Motorsport, after-all, in this country is already the lifeblood for any number of small (think parts and accessory suppliers, fabricators, engine builders and such like) businesses.
I’m sure too, that if someone….(But who?) decided that it was in their interests to put together a serious survey of all those involved, asking them amongst other things the proportion of their income they derive directly from motorsport the aggregated total would be in the (many) millions.
But who knows it? Because as far as I am aware, nobody has never felt it necessary to ‘connect-the-dots.’ I’d go as far as saying, in fact, that even the most ardent of enthusiasts would get a hell of a surprise at just how big a deal – in millions of dollars terms – our local motorsport industry is, most still thinking that motorsport remains a largely amateur undertaking here.
Which is exactly the type or kind of blinkered thinking that held the Rugby Union back for so long. Yet look where that particular code is today – literally at the top of its game!
OK, it’s not the NBA, where I see Wikipedia lists Kiwi Basketballer Steven Adams 2017 salary as $USD22.47 million per season. But at least now, with the sport (rugby) operating on a professional basis, promising young players can not only dream of ‘becoming an All Black’ they can also do so knowing that if they do ‘make it’ they will be earning a decent whack on the way, during and even after…if the way bloody Dan Carter’s career continues to dribble on…and on.
League – for which there has never been any embarrassment over being ‘paid to play’ – offers a similar (funded) career path as do both Basketball and Football (soccer) here now that we have professional teams competing in pan-Australian competitions.
Which neatly brings me back to Netball and the ANZ Premiership, won, by the way, for a second time in a row by the Central Pulse,
Like the key stick ‘n ball codes Netball teams around the country now offer female players the same opportunity to focus 100% of their energies on their sport during the season at least, as their (male) counterparts in rugby, cricket and league have enjoyed since those codes turned professional.
Which is encouraging – particularly when we as a nation – again – are so good at it (the current World Champions as a matter of fact)
As anyone reading this column will, of course, already know we are just as good at turning out talented young racing drivers. Yet because we are still labouring away with an amateur infrastructure the only way any young driver can be expected to get paid to drive is to head off overseas.
Sure, you can stay at home and pursue what local opportunities that there are here – but if you do you will be racing on Sunday and back to work on Monday.
Even some of our most successful young Kiwi world-beaters in fact, still have day jobs……
Simon Evans won the Jaguar I-Pace eTrophy support series (to the ABB Formula E Championship) with a win and second place at the final round in Berlin earlier this month. Which globally is what I’d class as a ‘bloody big deal.’
Yet when he is back home in Auckland, and back ‘home’ after isolating for 2 weeks he will be back working the floor as a sales consultant at Archibald + Shorter in Greenlane!
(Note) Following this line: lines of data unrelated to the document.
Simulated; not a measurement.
{"formula": "Na2CuF4", "space_group": "P2_1/c", "property": "magnetic ordering temperature, exchange couplings and magnons", "method": {"name": "r²SCAN+U (U = 3 eV on Cu) fit to collinear orders' energies, with a classical Monte Carlo", "program": "The DFT code and UppASD 6.0.2", "known_error": "Our tests had too few crystals with such spins to give its error."}, "notes": ["These values belong to the calculated collinear order, which may well not be the real one, and another order would have others.", "The couplings are from the energies of collinear orders, with the relaxed crystal held. 13 runs were made, in cells of up to 28 atoms. The k-meshes have 32 to 56 points.", "The Curie–Weiss temperature is much rougher than an ordering temperature, and can have the wrong sign where couplings compete.", "With the same couplings, quantum spins S would have mean-field and Curie–Weiss temperatures (S + 1)/S times as large as these classical ones.", "With a U the couplings and magnons may still be too strong. Classical spins order too low, which can hide that in the temperature.", "The remaining notes are on the crystal's structure and ground state.", "In our tests on five chlorides and bromides, the gap in r²SCAN with a U was up to 1.5 eV too narrow. We have tested no fluoride, whose gap may be several eV too narrow.", "r²SCAN+U can choose the wrong magnetic order, or give one to a crystal that really has none."], "caution": "Some of these results are doubtful; see the notes after them.", "values": {"curie_temperature_K": null}, "structure": {"cell": {"a": 3.251, "b": 9.226, "c": 5.587, "beta": 92.1}, "sites": [["Na", "4e", 0.4874, 0.1823, 0.5812], ["Cu", "2a", 0, 0, 0], ["F", "4e", 0.0082, 0.6916, 0.6262], ["F", "4e", 0.4325, 0.0498, 0.2345]], "relaxed_in": "r²SCAN+U (U = 3 eV on Cu)", "starting_structure": "a measured one from the Crystallography Open Database"}, "ground_state": {"method": "r²SCAN+U", "program": "dft", "energy_above_hull_meV_per_atom": 0, "magnetic_order": "ferromagnetic", "kind_of_order_is_decided_in_this_method": false}, "notes_on_the_results": {"notes": ["Without a U, this fit gave KCuF₃ five times its measured temperature, so with spins on Cu none of the figures below is given as a value.", "They are fitted to E = −Σ J e·e over pairs of unit vectors, so a positive J favours parallel spins. There are 5 couplings, out to 6.4 Å, which take in those of longer bonds. The fit misses the energies by 0.00 meV per spin, where those energies span 0.52 meV per spin. The spins are Cu 1.0 μB, by the orders' net moments. One of the orders lies 0.08 meV per spin below the calculated order.", "The chief couplings in meV, each with the first atom's number of such neighbours: Cu–Cu +0.16 (2 at 3.25 Å), +0.03 (4 at 5.39 Å), 0.00 (2 at 5.59 Å), −0.05 (4 at 6.24 Å), 0.00 (2 at 6.36 Å).", "All of one atom's couplings add up to: Cu +0.25 meV.", "Cooled in UppASD, the model ends in another collinear order, 0.08 meV per spin below this order. That gain is 38.2% of the cooled state's energy. In that state the Cu–Cu pairs at 5.39 Å that are parallel in this order have a mean cosine of −1.00, and the Cu–Cu pairs at 6.24 Å that are parallel in this order have a mean cosine of −1.00.", "In a classical Monte Carlo (UppASD) the cooled state orders at 0.80 K, against 1.6 K in mean field. That state isn't the collinear order that was calculated. The Curie–Weiss temperature is +0.97 K.", "The remaining notes are on the crystal's structure and ground state.", "Learned potentials relaxed some other structures of this formula and put them higher, and DFT didn't calculate them, so one may still be lower.", "The magnetic order is undecided, since the lowest states are too close to rank with confidence.", "The gap depends on the order: in r²SCAN+U and on the same k-points, another state, with opposed spins and no net moment, has a gap that is 0.12 eV wider."]}, "run_times": {"this_property": ["r²SCAN+U single point, 2 runs (14 atoms, 56 k-points, spin-polarised): 20 to 21 s each on 4 vCPUs (AMD EPYC).", "r²SCAN+U single point, 11 runs (28 atoms, spin-polarised): from 10 s to 22 s (both of those: 36 k-points) on 16 vCPUs (AMD EPYC), summing to 2.8 min.", "UppASD, classical Heisenberg Monte Carlo temperature scan with the model's ground state (2 spins and 14 couplings per cell, supercells of some thousands of spins): 33 s on 16 vCPUs (Intel Xeon).", "Together these used 56 vCPU-minutes."]}}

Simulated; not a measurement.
{"formula": "FeSeO4", "space_group": "Pnma", "property": "magnetic ordering temperature, exchange couplings and magnons", "method": {"name": "r²SCAN+U (U = 2.5 eV on Fe) fit to collinear orders' energies, with a classical Monte Carlo", "program": "The DFT code and UppASD 6.0.2", "known_error": "On oxides and fluorides with a U it was mostly too low, and came within a quarter of the measured ordering temperature for 7 of 9 in our first test but only 1 of 11 in a second, where it gave 0.1 to 2 times the measured one, and it was far too high for a ferromagnetic iodide."}, "notes": ["The couplings are from the energies of collinear orders, with the relaxed crystal held. 15 runs were made, in cells of up to 48 atoms. The k-meshes have 16 to 36 points.", "The magnons are from linear spin-wave theory without anisotropy.", "The Curie–Weiss temperature is much rougher than an ordering temperature, and can have the wrong sign where couplings compete.", "A coupling's neighbours are the number of such pairs that an atom of its first site has, on average.", "With the same couplings, quantum spins S would have mean-field and Curie–Weiss temperatures (S + 1)/S times as large as these classical ones.", "With a U the couplings and magnons may still be too strong. Classical spins order too low, which can hide that in the temperature.", "The remaining notes are on the crystal's structure and ground state.", "In our tests on oxides, the gap in r²SCAN with a U missed measured ones by 0.5 eV on average, and was about as often too wide as too narrow.", "r²SCAN+U can choose the wrong magnetic order, or give one to a crystal that really has none."], "values": {"neel_temperature_K": 34, "mean_field_temperature_K": 40, "curie_weiss_temperature_K": -36, "model_keeps_the_order": true, "magnon_bandwidth_meV": 5.6, "fastest_magnon_speed_km_per_s": 2.8, "slowest_magnon_speed_km_per_s": 2.2, "mean_spins_with_what_they_induce_μB": {"Fe": 4.0}, "chief_couplings": [{"pair": "Fe–Fe", "distance_Å": 3.42, "neighbours": 2, "spins": "opposed", "J_meV": -0.84}, {"pair": "Fe–Fe", "distance_Å": 4.96, "neighbours": 2, "spins": "parallel", "J_meV": 0.41}, {"pair": "Fe–Fe", "distance_Å": 5.22, "neighbours": 4, "spins": "parallel", "J_meV": -0.07}, {"pair": "Fe–Fe", "distance_Å": 6.02, "neighbours": 4, "spins": "opposed", "J_meV": -0.98}, {"pair": "Fe–Fe", "distance_Å": 6.24, "neighbours": 4, "spins": "opposed", "J_meV": -1.08}]}, "structure": {"cell": {"a": 9.181, "b": 6.833, "c": 4.959}, "sites": [["Fe", "4a", 0, 0, 0], ["Se", "4c", 0.1796, 0.25, 0.4762], ["O", "4c", 0.1194, 0.25, 0.7909], ["O", "4c", 0.361, 0.25, 0.4524], ["O", "8d", 0.125, 0.0484, 0.3295]], "relaxed_in": "r²SCAN+U (U = 2.5 eV on Fe)", "starting_structure": "a guess, made by putting other elements into another crystal's structure, and relaxing or resizing it with learned potentials"}, "ground_state": {"method": "r²SCAN+U", "program": "dft", "energy_above_hull_meV_per_atom": 76, "magnetic_order": "antiferromagnetic"}, "notes_on_the_results": {"notes": ["They are fitted to E = −Σ J e·e over pairs of unit vectors, so a positive J favours parallel spins. There are 7 couplings, out to 6.8 Å, which take in those of longer bonds. Of the couplings, 2 are too small to tell from none, and taken as none. The fit misses the energies by 0.02 meV per spin, where those energies span 9.9 meV per spin.", "All of one atom's couplings add up to: Fe +10.5 meV. In such a sum each counts as positive where it favours this order. In the model, parallel spins lie 9.9 meV per spin above this order, with the structure held.", "In the model this order is stable against every small turn, so no spiral, canting or other order lies lower."]}, "run_times": {"this_property": ["r²SCAN+U single point, 14 runs (spin-polarised): from 11 s (24 atoms, 36 k-points) to 32 s (48 atoms, 16 k-points) on 16 vCPUs (Intel Xeon), summing to 5.1 min.", "r²SCAN+U single point (24 atoms, 36 k-points, spin-polarised): 35 s on 4 vCPUs (Intel Xeon).", "UppASD, classical Heisenberg Monte Carlo temperature scan with the model's ground state and spin waves (4 spins and 32 couplings per cell, supercells of some thousands of spins): 25 s on 16 vCPUs (AMD EPYC).", "Together these used 91 vCPU-minutes."]}}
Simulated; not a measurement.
{"formula": "RaRuTeO6", "space_group": "P312", "property": "relaxed structure and formation energy", "method": {"name": "r²SCAN", "program": "dft", "known_error": "On oxides and halides in our tests, it missed measured formation enthalpies by 0.07 eV per atom and volumes by 1% on average."}, "notes": ["A learned potential took the relaxation's first steps, and DFT finished it. No distortion of lower symmetry was looked for, except any that an order of spins or orbitals brings, so the crystal may be unstable against one.", "The values with spin–orbit coupling rest on a further run, with no atom moved and the spins started along c. All the others leave it out.", "The hull is built from a list of measured and predicted phases of these elements, in the same method. Most of those were relaxed by a learned potential and then loosely by DFT, which in a few left the potential's cell as it was.", "In our tests the cohesive energies of 22 transition metals missed by 0.4 eV per atom on average, and a compound carries its elements' errors in proportion.", "The formation energy is relative to bcc Ra, hcp Ru, trigonal Te and O₂ molecules.", "Our list of phases has no other structure of this formula, so none was compared.", "Nearly all the compounds of Ra from which the hull is built are copies of like elements' compounds, so a missing competing phase is likelier than usual.", "Radium has no stable isotope, so this crystal is radioactive.", "Its gap is called direct or indirect in the zone of the magnetic cell, which is twice as large as the crystal's primitive cell and folds its bands.", "The magnetic orders were compared without spin–orbit coupling, which is strong on Ru, and can change which is lowest.", "r²SCAN can choose the wrong magnetic order, or give one to a crystal that really has none."], "caution": "Some of these results are doubtful; see the notes after them.", "structure": {"cell": {"a": 5.289, "c": 5.94}, "sites": [["Ra", "1a", 0, 0, 0], ["Ru", "1d", "1/3", "2/3", 0.5], ["Te", "1f", "2/3", "1/3", 0.5], ["O", "6l", 0.3936, 0.0064, 0.6866]], "relaxed_in": "r²SCAN", "before_relaxation": {"source": "a guess, made by putting other elements into another crystal's structure, with its cell estimated from like compounds, by learned potentials and a fit to DFT's volumes", "space_group": "P312", "cell": {"a": 5.312, "c": 5.801}, "sites": [["Ra", "1a", 0, 0, 0], ["Ru", "1d", "1/3", "2/3", 0.5], ["Te", "1f", "2/3", "1/3", 0.5], ["O", "6l", 0.3852, 0.0026, 0.6899]]}}, "values": {"formation_energy_eV_per_atom": -1.679, "energy_above_hull_meV_per_atom": 0, "cohesive_energy_eV_per_atom": 4.69, "band_gap_eV": 0.75, "gap_is_direct": false, "least_direct_gap_eV": 0.77, "density_g_per_cm3": 6.36, "volume_Å3_per_atom": 15.99, "magnetic_order": "antiferromagnetic", "kind_of_order_is_decided_in_this_method": true, "net_moment_μB_per_formula_unit": 0.0, "formation_energy_with_spin_orbit_eV_per_atom": -1.671, "band_gap_with_spin_orbit_eV": 0.7, "dimensions_of_bonding": 3, "is_polar": false, "nearest_neighbours_Å": {"Te–O": 1.95, "Ru–O": 2.0, "Ra–O": 2.78}, "neighbours": {"Ra": "6 O at 2.78 Å [RaO₆ octahedron, angles 80 to 101°; 6 more O at 3.72 Å]", "Ru": "6 O at 2.00 Å [RuO₆ octahedron, angles 78 to 100°]", "Te": "6 O at 1.95 Å [TeO₆ octahedron, angles 80 to 100°]", "O": "1 Te at 1.95 Å, 1 Ru at 2.00 Å (Te–O–Ru 101°) and 1 Ra at 2.78 Å"}, "lowest_mixture_of_other_formulas": [{"formula": "RaTeO4", "space_group": "Pbcn", "share_of_atoms": 0.667, "formation_energy_eV_per_atom": -1.898, "structure_is_by_analogy": true}, {"formula": "RuO2", "space_group": "P4_2/mnm", "share_of_atoms": 0.333, "formation_energy_eV_per_atom": -1.193, "structure_is_from": "the Materials Project"}], "energy_above_that_mixture_meV_per_atom": -16}, "notes_on_the_results": {"notes": ["Through its 6 O, Ra shares corners with 6 Ru and 6 Te. Through its 6 O, Ru shares edges with 3 Te, and corners with 6 Ra. Through its 6 O, Te shares edges with 3 Ru, and corners with 6 Ra.", "The relaxed crystal is itself among the listed phases, one built by analogy with a form of BaRuTeO₆.", "Without a U, the gap in r²SCAN of a compound with moments on an open d shell can be several times too narrow."]}, "run_times": {"relaxation_and_ground_state": ["The learned potential PET-MAD, first guess at the structure, which DFT may not use (9 atoms): 12 s on 4 vCPUs (AMD EPYC).", "r²SCAN single point, 9 runs: from 5 s (9 atoms, 96 k-points, light settings) to 79 s (9 atoms, 384 k-points, spin-polarised) on 4 vCPUs, summing to 4.6 min.", "r²SCAN single point, 2 runs (spin-polarised): 29 s (18 atoms, 196 k-points) and 38 s (36 atoms, 24 k-points, light settings) on 16 vCPUs (Intel Xeon).", "r²SCAN relaxation (9 atoms, 150 k-points, spin-polarised, 6 steps): 24 s on 16 vCPUs (AMD EPYC).", "r²SCAN single point with band energies, 3 runs (18 atoms, 196 k-points, spin-polarised): from 21 s (bands at 31 k-points) to 29 s (bands at 24 k-points) on 16 vCPUs, summing to 74 s.", "r²SCAN single point with band energies (18 atoms, 48 k-points, bands at 11 k-points, spin-polarised): 59 s on 4 vCPUs (Intel Xeon).", "r²SCAN+SOC single point with band energies (18 atoms, 48 k-points, bands at 11 k-points): 96 s on 16 vCPUs (Intel Xeon).", "Together these used 93 vCPU-minutes."]}}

He might be the reigning ECB (Aussie) SuperUte Series champion, too, but former Christchurch now Auckland-based all-rounder Tom Alexander isn’t exactly sitting on his laurels.
Since he has been up north in fact, he has been working weekdays as an advanced driving instructor for Mike Eady’s Tracktime Driving Academy.
Which on one level is fantastic… yet on another is a sad indictment as to the way our sport has been managed – and multitude of opportunities lost as a result in just one (my) lifetime!